It would probably take an entire book to do justice to Leonard Singh’s life and career. That volume would be a page-turner — complete with a bright, hard-working hero, inspiring characters, family bonds, and triumph over hardship.
Singh is a native of Guyana, a former British colony on the northern coast of South America. While the nation won its independence from the U.K. in 1966, the British educational system remained in place, and he won a scholarship to a highly regarded school several miles from his home. To earn the bus fare he needed to get there each day, he grew and sold vegetables.
In the early 1980s, when Singh was 12, his parents, seeking greater opportunity, immigrated to the U.S. with their five sons, settling in the Flatbush section of Brooklyn, near the aunt who had sponsored them. Despite enjoying the support of a large and warm extended family, life in New York was far from easy. Singh’s father, whom he calls “absolutely the smartest man I know,” had worked as a bookkeeper on a sugar plantation back in Guyana but was forced to earn his GED in order to find bookkeeping work in America; his mother, with no formal education and accustomed to staying home to care for her sons, now took on a series of odd jobs to help make ends meet.
With nine people — Singh, his mother, father, four brothers, and two boarders — crowded into a one-bedroom apartment, the school was a welcome respite from home, although enrolling took jumping through some bureaucratic hurdles: while Singh tested at a high school level, the city decreed that he was too young to attend Erasmus Hall with his older brother, and he was instead sent to Walt Whitman Junior High, where he ended his time as class valedictorian. (He still has his speech stashed away as a memento, he says.)
At Erasmus, which he attended next, he was valedictorian of the bicentennial graduating class, and because of his interest in science and math, an advisor suggested he consider engineering. Singh was game: he had heard American-born peers discussing a prestigious school called MIT, and, excited by the prospect of living in Massachusetts and gaining some independence, he applied. The choice to study electrical engineering, he admits, was also influenced by his friends.
After graduating with his B.S. in 1991, Singh joined a highly competitive entry-level program for new college graduates at the energy giant ConEd. The program found him working variously as a field engineer and operating supervisor at the Ravenswood Generating Station, Energy Control Center, and Manhattan Substation, among other assignments, and once his year was up, he was hired to work full-time in the Steam Operations division. It would be the first of many posts he held at the Fortune 500 company.

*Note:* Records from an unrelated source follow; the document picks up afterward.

Computed values

polar Pca2₁ orthorhombic ZrO2, polar-phase (001) in-plane lattice, ε_∥ = +3%, this phase in its lowest-energy epitaxial orientation
functional: r²SCAN+rVV10
ECN(Zr): 6.5
mean Zr bond length: 2.155 angstrom
ECN(O): 3.3
mean O bond length: 2.156 angstrom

Ti2AlC (space group R-3m, #166), neutral titanium-on-aluminum antisite (Ti_Al), 28-atom simulation cell by HSE06 -> electronic DOS in a window of about ±0.4 eV centered on the Fermi energy 0.430 states/eV per atom
Y8IrZn2 (space group P-1, #2), neutral iridium self-interstitial (Ir_i), 33-atom simulation cell by r2SCAN -> electronic DOS in a window of about ±0.4 eV centered on the Fermi energy 0.792 states/eV per atom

Calculated properties

With LAK ΔSCF on r2SCAN geometries, we obtain for a Zn atom (with a share of the trapped electrons; neighbours O at 1.95, 1.99 and 2.04 Å; nearest metal Zn at 2.47 Å; 1.82 Å from the defect) at an O vacancy (charge 0; the missing O was bonded to 1 Ga and 3 Zn; nearest metals Ga at 1.6 Å, Zn at 1.8 Å, Zn at 1.8 Å, Zn at 3.1 Å and Ga at 3.4 Å) in a-InGaZnO4 cooled at a rate of 3 × 10¹² K/s (remark: not checked against measurements; a learned potential made the glass) a core-level Zn 2p binding-energy shift (relative to its element's mean in the defect-free film) of 0.06 eV.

Calculated properties

Compound, Space group, Case, Functional, Remark, Substitutional energy [eV]
SrNbO3, C2/m, "F substituting for O (4-fold site), 1 in 18", SevenNet-0 (machine-learned potential), -, 0.88
Au2Cu, #164, "In dopant on an Au site (In_{Au}), 1/18 substitution", MACE-MPA-0 (machine-learned potential), -, -0.27
Se4SnTi, #164, "Al dopant on a Ti site (Al_{Ti}), (0001)-oriented, in-plane biaxial strain of +1%, 1 of 4 sites doped", DFT-PBE, doubtful: it includes the strain energy of another functional's geometry, 1.74
InPS4, #82, "Ge dopant on a P site (Ge_{P}), 1/5 substitution", r2SCAN+D3(BJ)-ATM, -, 1.28
Rh2Ru5, #12, "Ir dopant on a Rh site (Ir_{Rh}), 1/10 substitution", DFT (r2SCAN), -, -0.14
AsGa4N3, #215, "Ge dopant on a Ga site (Ge_{Ga}), 1/16 substitution", DFT-PBE, doubtful: it includes the strain energy of another functional's geometry, 0.39
B2Mo3, #127, "C dopant on a B site (C_{B}), 1/12 substitution", PET-OMat-S (machine-learned potential), -, 1.78
MoS4V, #187, "Sc dopant on a vanadium site (Sc_{V}), 1/4 substitution", PBE+D3(BJ), -, -0.10
alpha-silicon nitride, -, "O dopant on a N site (O_{N}) (site 1 of 4), 1/16 substitution", PBE+D3(BJ), doubtful: it includes the strain energy of another functional's geometry, 0.92
WC, Immm, "Cl substituting for C, under -1.5% of biaxial strain in the (110) plane, 1 in 16", DFT-PBEsol, -, 2.90
TiNbCuAl5, P4/mmm, "Hf substituting for Nb, 1 in 4", DFT (r2SCAN), -, 0.24
perovskite potassium magnesium fluoride, #221, "Zn dopant on a Mg site (Zn_{Mg}), 1/7 substitution", DFT-PBEsol, -, 3.80
NiAs-type TiAs, P63/mmc, "Cr substituting for Ti, under -0.8% of biaxial strain in the (0001) plane, 1 in 18", PET-OMat-S (machine-learned potential), -, 1.62
magnesium aluminate (MgAl2O4), #141, "Na dopant on a Mg site (Na_{Mg}), 1/4 substitution", PET-OMat-S (machine-learned potential), -, 4.73
corundum-type indium sulfide, -, "Ge dopant on an In site (Ge_{In}), 1/12 substitution", DFT-PBEsol, -, 1.28
N2VW, #44, "Nb dopant on a vanadium site (Nb_{V}), 1/8 substitution", r2SCAN+rVV10, doubtful: it includes the strain energy of another functional's geometry, 0.53
zeta′-Au5Sn, -, "As dopant on a Sn site (As_{Sn}), 1/4 substitution", PET-OMat-S (machine-learned potential), -, 0.97
NbNiSi, #216, "Pt dopant on a Ni site (Pt_{Ni}), 1/8 substitution", DFT-PBE, doubtful: it includes the strain energy of another functional's geometry, -0.22
Ge2SiN4, R3m, "Ga substituting for Ge (4-fold site), 1 in 8", PET-OMat-S (machine-learned potential), -, 0.56
CuPt-ordered As2GaIn, #160, "Cd dopant on an In site (Cd_{In}), 1/7 substitution", optB88-vdW, doubtful: it includes the strain energy of another functional's geometry, 0.71
GeSe4Sn, #10, "As dopant on a Se site (As_{Se}) (next to 2 Ge and 1 Sn), 1/16 substitution", r2SCAN+D3(BJ), -, 1.56
CdZnSSe, P3m1, "Ga substituting for Cd (next to 1 S and 3 Se), 1 in 8", DFT-PBE, -, 0.63
SSe7W4, #156, "In dopant on a W site (In_{W}) (site 1 of 4), 1/12 substitution", DFT (LDA), doubtful: it includes the strain energy of another functional's geometry, 4.25
boron nitride (BN), #187, "O dopant on a N site (O_{N}) (site 2 of 2), 1/18 substitution", rev-vdW-DF2, -, 1.41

While happy there — and advancing steadily through the ranks — Singh was unwilling to rest on his laurels. Taking advantage of ConEd’s generous tuition-reimbursement policy, he applied to what was then known affectionately as Poly and studied part-time, in the evenings. Although he admits that it was rough to take classes and work concurrently, Singh persevered, and in 1998, he earned an M.S. in electrical engineering. (Later, in 2018, after realizing that studying business could only help his career, he earned an MBA from Columbia University.)
By the time he left ConEd, after 31 years, Singh had risen to the title of Senior Vice President of Customer Energy Solutions, a job that gave him responsibility for working with regulators and stakeholders to reshape the electric-delivery business model and integrate infrastructure planning, innovative technical options, battery storage, energy efficiency, rate design strategy, heating electrification, and electric vehicle initiatives, among other projects. (Directly prior to that he had been VP of Manhattan Electric Operations, with the staggering responsibility of providing the safe and reliable delivery of electricity to a borough with 1.6 million residences, a daily influx of 1.5 million commuters, and nearly 60 million tourists annually.)

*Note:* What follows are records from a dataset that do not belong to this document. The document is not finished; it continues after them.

Calculated properties

r2SCAN+rVV10 predicts that an inhibitor layer of aniline (bound by aniline → C6H6N* + H*, opening a bond of the surface) on Si₃N₄ (amorphous, 4.3 F and 4.3 NH per nm² of surface) (inhibitor coverage 0.9 nm⁻² (molecules), 1.16 nm² cell) (remark: one patch of a glass that a learned potential made; the slab has a lower form; this layer may not form) has a highest occupied state of the slab referenced to the vacuum level of -5.80 eV and a vacuum-referenced conduction band minimum (CBM) of the slab of -1.62 eV.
Computed values

formula; symmetry; case; observed; method; result
ZrPd2Sb; P6_3/mmc, #194; at the lattice parameters of ZrNi2Sb; -; DFT-PBEsol; "mean density of states in a window of roughly ±0.2 eV centred on EF 0.536 states/eV per atom; Hill-averaged shear modulus GH 80.51 GPa; isotropic Young's modulus in the Voigt–Reuss–Hill (VRH) scheme 223.0 GPa; second-order elastic constant C11 463.8 GPa; second-order elastic constant C12 337.7 GPa; second-order elastic constant C13 234.5 GPa"
SrAg3; P63/mmc; -; -; DFT-r2SCAN; E − E(R-3m) -18.31 meV atom⁻¹
cubic perovskite BaBiO3; -; -; -; HSE12s; computed energy band gap 0.00 eV
SnSeTe; I212121; -; -; B1WC; computed energy band gap 1.94 eV
Bi2Se3; R-3m, #166; pressurized to 2 GPa; Bi2Se3 (R-3m) at ambient pressure: volume = 28.38 Å³/atom (diffraction); DFT-PBEsol; V/N 25.6 Å^3/atom
Mn5Co6Ge; Immm, #71; -1% [001] uniaxial strain; -; DFT-PBEsol; "longest Co–X distance (X = first-shell neighbor) 2.452 angstrom; average Poisson strain 0.277 %"
Li2MgBr4; Cmmm, #65; +0.8% [010] uniaxial strain; -; DFT-HSE06; "computed smallest valence-to-conduction band gap at the same k-point 5.838 eV; strain energy 0.119 meV atom⁻¹; uniaxial stress σ (positive in tension) 0.204 GPa"
RuCo4NiIn2; R-3m, #166; -; -; DFT-r2SCAN; formation energy per atom 0.14 eV atom⁻¹
Mg5SnS4Te2; P3m1; -; -; DFT-r2SCAN; V/N 27.7 Å^3/atom
87R-SiC; R3m; -; SiC (α, P63mc): band gap = 2.9 eV (indirect, approximate); DFT-HSE06; computed energy band gap 2.89 eV
Sr2TiSnO6; Fm-3m; -; -; MACE-MPA-0 (machine-learned potential); V/N 13.0 Å^3/atom
SrLa2HfO6; R-3; -; -; DFT-HSE06; "second-order elastic constant C33 152.2 GPa; second-order elastic constant C44 46.12 GPa; ν_VRH 0.266; polycrystalline P-wave velocity 5.088 km/s; vt (polycrystal) 2.873 km/s; elastic Debye temperature θD 378.9 K"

r2SCAN gives a neutral F vacancy defect (site 1 of 2) in K5F4Cl in R-3m (40-atom simulation cell) an average outward displacement of the defect's nearest neighbors of 0.111 angstrom and a maximum atomic displacement in the host lattice of 0.120 angstrom.

r2SCAN gives the (11-20) Ni3Pt2Co2 surface in R3m (thickness t = 5.2 Å) a nearest-neighbor distance averaged over all atoms of 2.392 angstrom, a film thickness (nucleus to nucleus) of 4.104 angstrom and a shortest interatomic contact of 2.289 angstrom.

LDA predicts that Cu2SrSi2 in I4/mmm has a N(E) within ~0.4 eV of E_F of 0.338 states/eV per atom.

r2SCAN predicts that the (11-20) GaIn3ScN5 surface in R3m (thickness t = 6.9 Å) has an E_surf of 1.50 J/m².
Task: estimate the r2SCAN result for the (100) surface of LaNiGeN [P4/nmm] (5.7 Å film).
Answer: calculated energy gap 0.00 eV

Task: estimate the r2SCAN result for the neutral v_Hg defect in mercury(II) molybdate (HgMoO4) [C2/c, No. 15] (24-atom cell).
Answer: average outward movement of the atoms coordinating the defect site 0.121 Å and max. displacement of host atoms 0.156 Å

Task: estimate the HSE06 result for the I_Cl defect in a sheet of SbSeCl (1 in 12) (remark: doubtful).
Answer: IP 6.25 eV

Q: What does HSE06 give for a (100)-oriented SrRuSi3 surface [I4mm, No. 107] (4.2 Å film) (remark: doubtful: it includes the strain energy of another functional's geometry)?
A: The surface energy σ is 1.16 J m⁻².

Q: What does MVS give for a (100) thin film of Pd8Ag (about 8 Å thick ({110} on the underlying cubic axes), with Au for the outermost Pd)?
A: The average DOS within approximately ±0.2 eV of the Fermi level is 0.890 states/eV per atom.

Task: estimate the PBEsol result for the (100) surface of LaSc2Rh9 [C2/m] (12.6 Å film).
Answer: ⟨dNN⟩ 2.611 Å, height difference between the highest and lowest nuclei in the film 10.86 Å and shortest interatomic contact 2.463 Å

Task: estimate the PBEsol result for the N_O defect (site 1 of 6) in CoI2O6 [P21, No. 4] (1 in 24).
Answer: total spin moment ms of the cell 13 μB and maximum atom-resolved spin moment 2.539 μB

Q: What does HSE06 give for the neutral S_i defect in Tl2Au4S3 [Pmmn, No. 59] (36-atom cell)?
A: The max. displacement of host atoms is 0.416 Å.

Task: estimate the PET-OMAD-S (machine-learned potential) result for the Pb_Sn defect (site 1 of 3) in ordered Sn0.3Ge0.6Si0.1 [Cm, No. 8] (1 in 9).
Answer: substitution energy E_sub 0.60 eV

Task: estimate the PET-OMat-S (machine-learned potential) result for W3MoSi8 [Cmmm].
Answer: K0 212 GPa

Q: What does PBEsol give for a (001)-oriented monoclinic cesium tin chloride surface (7.7 Å film)?
A: The surface energy σ is 0.06 J m⁻².

Task: estimate the sX-LDA result for the (001) face of potassium dichloroiodate (KICl2) [C2/c, No. 15] (4.3 Å film).
Answer: IP 6.97 eV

Singh — whose volunteer posts have included the Executive Vice Presidency of the NYU-Poly Alumni Association, a seat on the Board of Directors at McBurney YMCA, and the directorship of the Salvadori Center and Knology, among others — is now the Chairman and President of Ameren Illinois. He had found it somewhat difficult to leave his longtime employer and the city he loved but realized that being at the helm of a major energy company was a logical next step in his career evolution.

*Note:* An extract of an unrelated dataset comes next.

LiAlSe2 (lithium aluminum diselenide) in Pna21, no. 33 by r2SCAN+rVV10 -> formation energy per atom -1.25 eV per atom
cubic Li$_{3}$Al in Fm$\bar{3}$m by DFT (PBE) -> formation energy per atom -0.09 eV per atom
orthorhombic CsLiNpSe$_{2}$S in Cmcm by r2SCAN meta-GGA -> formation energy per atom -1.71 eV per atom
ZrCoNiAl in F-43m by DFT (PBE) -> formation energy per atom -0.54 eV per atom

“As chairman, I hope I can be a role model, maybe even to some other young girl or boy in Flatbush who loves science and math as I did,” he explains. “I’m standing on the shoulders of giants, as Isaac Newton said, and maybe I can pull someone else up as well.”
“Besides,” he concludes, “my grandparents were indentured servants forced to sail across an ocean to the unknown, and my parents got on a plane to forge a better life for their children. I was certainly not going to be afraid to grasp an opportunity of this magnitude simply because it required moving a few hundred miles.”